Betty addressed her lack of a literary helpmate in notes for an article that was apparently never published: “In my large family, being an author or ‘authing’ as we say, rates about the same as gilding cattails or pressing wildflowers. First comes wifing, viz. cooking, cleaning, washing, ironing, smiling when angry, and using a pretty voice when I want to shriek. Then comes mothering or complete sublimation of my hurts and slights and insomnia and highstrungness and delicate condition due to my former bout with t.b.”8 Ignoring her creative and financial compulsions to write, Betty continued, she dealt with Anne’s and Joan’s domestic crises, absorbed her grandchildren, nieces, and nephews into her household at her family’s will, and steadily produced gourmet meals for everyone who made their way to her door.
Betty could have forced this point about writing time, perhaps, but doing so would have required that she upend her agreement—probably unspoken—with Don: he was the boss—the Laird, as she frequently referred to him in letters. Betty liked being married to Don: she relished the role of wife, the emotional security, and his company. Whatever private negotiations shaped the couple’s relationship, Betty demonstrated repeatedly that she was willing to compromise her writing time in order to maintain this marriage. For most women of the era, such compromises were implicit in the marriage contract.

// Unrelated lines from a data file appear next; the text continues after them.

Relaxed structures from a DFT study of the Σ55 (756)[11-2] symmetric tilt grain boundary in bcc W

They can include metastable forms and reference structures, such as a clean host or a free molecule. Learned potentials proposed many of the starting structures, and made any amorphous part.

One form of the boundary (W84), relaxed in r2SCAN:
84
Lattice="7.7624 0 0 -1.2937 6.7844 0 0 0 25.9993" pbc="T T T"
W 0.123 4.611 0.183
W 4.003 2.393 0.498
W 0.128 0.169 0.76
W 2.718 4.748 1.109
W 6.576 2.512 1.396
W 2.722 0.291 1.7
W 5.288 4.859 1.997
W 1.421 2.639 2.21
W 5.278 0.432 2.66
W 0.12 4.98 2.914
W 4.014 2.745 3.233
W 0.137 0.521 3.379
W 2.691 5.187 3.867
W 6.512 2.897 4.179
W 2.691 0.64 4.491
W 5.283 5.227 4.623
W 1.387 3.002 4.699
W -0.096 0.893 5.861
W 3.822 3.168 5.924
W 0.023 5.416 5.937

Because Bernice Baumgarten, more than anyone, pressed Betty to write, many of Betty’s letters to her dwelt on the struggle for uninterrupted time. “I stil
l cannot get them to mention the shameful word ‘writing,’ ” Betty lamented to Baumgarten. “If someone calls and Don answers the phone, he holds the telephone two inches from his mouth and yells to ask if I want to speak to Mrs. Shannon. I tell him, in a very dignified way, to tell her I am writing and will be through at 2:00. Don turns back to the telephone and says, ‘she’s not home.’ ”9
After a weeklong disagreement with Don, Betty told Mary that she decided to apologize, but “before I got down on my knees I stood up very tall and called him every kind of a spoiled, disagreeable, disorganized, money spending but not earning, disloyal bastard that there is—I am hoping that, as he wipes my lipstick off his ear he will think of a few of those things—said in anger, of course, not really meant, but said.”10
On the other side of the arrangement, being Mr. Betty MacDonald wasn’t all cashmere sweaters and cashing checks. From the moment The Egg and I was published, Don had to endure the public confusion between himself and Bob Heskett. When Betty promoted The Egg and I, with Don at her side, many reporters and readers assumed that Betty had been married only once and that she and Don had experienced the Egg events together.
Betty was not publicly associated with the name Heskett; she had not used it since about 1930. Bob’s first mention in the press (other than as a presence in The Egg and I) came when he signed releases before the making of the film of Egg. Robert Heskett next attracted public attention in July 1951, when he was murdered.